Google Profiting Off Authoritarianism

Search engine giant Google is partnering with China to create a censored search platform code-named “Dragonfly.”

The search engine platform will allow the Chinese government to censor certain search terms, including human rights, democracy, religion, and peaceful protest.

Such a partnership between a tech superpower like Google and an economic powerhouse like China is certainly one to keep your eyes on.

Leaked documents obtained by The Intercept indicate that the Chinese search platform will be programmed to automatically identify and block websites that are already censored by the Great Firewall.

If certain triggering keywords or phrases are entered, the person may get nothing but a blank page.

The best part? The entire platform, including image search, automated spell check, and predictive search features will all be linked to the Great Firewall and all its blacklists.

This means that people can’t search any term or issue that the government has banned.

An anonymous source familiar with the project, which has been in progress since spring of last year, revealed to The Intercept that the project is restricted to a few hundred employees.

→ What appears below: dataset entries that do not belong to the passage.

Calculated properties

Q: What does PBEsol give for Ta$_3$MoW$_2$B$_6$ [#5]?
A: The bulk modulus K is 325 GPa.

Task: estimate the PBEsol result for SrMgO2 [P4/nmm].
Answer: ΔH$_f$ -2.68 eV/atom

Task: estimate the r2SCAN result for Sn$_2$Pt$_2$S$_2$Te$_5$Se [#8] (remark: doubtful: it relaxed to a cell whose proportions differ from the given one's by over 8%).
Answer: bulk modulus K 26 GPa

Task: estimate the GAM result for ordered Mg$_{0.5}$Hg$_{0.5}$S [#122].
Answer: average volume per atom 25.3 A^3/atom

Q: What does r2SCAN give for ordered Co$_2$Si$_{0.5}$Ge$_{0.5}$ [#74]?
A: The softest optical mode frequency at q = 0 (negative if unstable) is 71.09 cm-1.

Q: What does PBEsol give for Sn3Si7 [R3m] (on the lattice of Ge3Si7)?
A: The softest optical mode frequency at q = 0 (negative if unstable) is 14.60 cm-1.

Q: What does LDA give for NaZnAsO$_4$ [#82] (ε_[100] = -2%, uniaxial)?
A: The energy relative to the unstrained structure is 0.577 meV/atom and the σ (uniaxial, tension positive) is -0.582 GPa.

Q: What does HSE06 give for CaMnF$_6$ [#148] (ε_[0001] = -3%, uniaxial) (remark: without LO-TO splitting)?
A: The ω$_{max}$(Γ) is 657 cm-1.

Ba2VSe4 (P21/m), (010) surface, ending in Se over Ba2VSe2 by r2SCAN+rVV10 → outward relaxation of surface Se atoms relative to the slab center -0.03 angstrom
In2S3 (R-3c), (10-11) surface, ending in S over In by r2SCAN → outward relaxation of surface S atoms relative to the slab center 0.14 angstrom
BiPd2O4(0 0 1) (P-1), terminated by a half-occupied layer of Pd over BiO by r2SCAN → outward relaxation of surface Pd atoms relative to the slab center -0.06 angstrom
Mg2RhPt (Fm-3m), (110) surface, ending in Mg2RhPt over Mg2RhPt by r2SCAN → outward relaxation of surface Mg atoms relative to the slab center 0.11 angstrom, outward relaxation of surface Rh atoms relative to the slab center -0.13 angstrom, outward relaxation of surface Pt atoms relative to the slab center -0.15 angstrom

First-principles data

| crystal | space group | case | method | remark | Cu diffusion activation energy E_a (pristine crystal, MD with a DFT-corrected MLIP) [eV] |
|---|---|---|---|---|---|
| copper(I) selenide (Cu₂Se) | P4₃2₁2, #96 | element: Cu, temperature: 600, vacancies: 0 | PET-MAD corrected by r2SCAN, by classical dynamics | from a line fitted to a curved Arrhenius plot | 0.25 |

Simulation summary

DFT (LDA) predicts that NaInS2 [R-3m] (+3% biaxial strain in the (0001) plane) has a volume of 20.6 Å³/atom. Experimentally, unstrained NaInS2 (R-3m) has a volume of 20.76 Å³/atom (diffraction).
rev-vdW-DF2 gives AlBN2 [Pmmn] (external pressure of 3 GPa) a volume of 9.0 Å³/atom.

“I’m against large companies and governments collaborating in the oppression of their people, and feel like transparency around what’s being done is in the public interest…what is done in China will become a template for many other nations.” — Anonymous source for The Intercept

At this point, it seems as though project Dragonfly is restricted to the development of an Android-based mobile search application and it remains unclear as to whether a desktop version will ever be released.

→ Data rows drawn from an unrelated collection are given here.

crystal, space group, case, theory, energy relative to the unstrained cell [meV/atom], "uniaxial stress, positive in tension [GPa]"
ZrSeTe, P-6m2, uniaxially strained by -1% along [11-20], PBE+D3(BJ), 0.343, -0.250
Simulation summary

- La2Ni3AuSn4 [P-4m2]: r2SCAN unscreened plasma frequency 4.44 eV, v_F,rms 5.78 ×10⁵ m/s, figure of merit ρ_0λ 15.0 ×10⁻¹⁶ Ω m², plasma frequency along the direction where it is lowest 3.93 eV, maximum Drude plasma frequency 4.67 eV, ρλ along the most favorable axis 13.3 ×10⁻¹⁶ Ω m²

Computed values

cubic rubidium calcium hydride in Pm-3m, No. 221 / PBEsol / hole effective mass (harmonic mean over directions): 1.324 m_e / polycrystalline shear modulus in the Voigt-Reuss-Hill approximation: 20.02 GPa / VRH Young's modulus: 47.72 GPa / stiffness matrix element C11: 56.39 GPa / stiffness matrix element C12: 10.56 GPa / stiffness matrix element C44: 18.29 GPa
Hf2Au3Cu, (110) slab, about 7 Å thick, with Ag for the outermost Au / PBEsol / electronic density of states near the Fermi level (within about 0.2 eV): 0.713 states/eV per atom
trigonal WAlC2 in P3m1, No. 156, Si-on-C substitution (next to 1 Al and 3 W), 1 in 18 / r2SCAN+rVV10 (remark: doubtful: it includes the strain energy of another functional's geometry) / energy of substitution: 1.39 eV
tetragonal ZrNi2Si2 in I4/mmm, No. 139, In-on-Si substitution, 1 in 10 / PET-OMAD-S (machine-learned potential) / energy of substitution: 2.49 eV
orthorhombic NbPd5Ag2 in Fmmm, No. 69 / PBEsol / electronic density of states near the Fermi level (within about 0.4 eV): 0.488 states/eV per atom
tetragonal tetratantalum hafnium pentacarbide in I4/mmm, No. 139, (1 1 0)-oriented surface, 8.9 Å film / PET-OMat-S (machine-learned potential) / surface formation energy: 1.23 J/m^2
rhombohedral Ca3PtZn8 in R-3m, No. 166 / HSE06 / electronic density of states near the Fermi level (within about 0.4 eV): 0.362 states/eV per atom
tetragonal Rb2HgGeSe4 in I-4, No. 82, (1 0 0)-oriented surface, 7.7 Å film / PBEsol / CBM depth below vacuum: 3.80 eV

According to The Intercept, despite the fact that the documents indicate partnership with a Chinese company, much of the project work is happening at Google Headquarters in Mountain View, California.

And this isn’t the first time, either.

Back in the early-to-mid 2000s, Google operated a censored version of its search engine in China despite the backlash they faced from U.S. lawmakers.

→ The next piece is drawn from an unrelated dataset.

DFT results

LiAgUF8 in I-4m2 was studied in HISS (remark: doubtful: the cell and its end members may not have kept one structure), where its mixing energy relative to Ag2UF8 and Li2UF8 in the I4/mmm structure equals 27.84 meV per atom.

By 2010, the pressure rose to a breaking point and Google withdrew its services from China.

Nowadays the market in China poses too great a temptation for the tech giant to resist, and they have re-entered the market in hopes of claiming one of the world’s biggest monopolies.

“This has very serious implications not just for China, but for all of us, for freedom of information and internet freedom. It will set a terrible precedent for many other companies who are still trying to do business in China while maintaining the principles of not succumbing to China’s censorship. The biggest search engine in the world obeying the censorship in China is a victory for the Chinese government – it sends a signal that nobody will bother to challenge the censorship any more.”  — Patrick Poon, Hong Kong-based researcher with Amnesty International

Iron Triangle Press will continue to follow this story.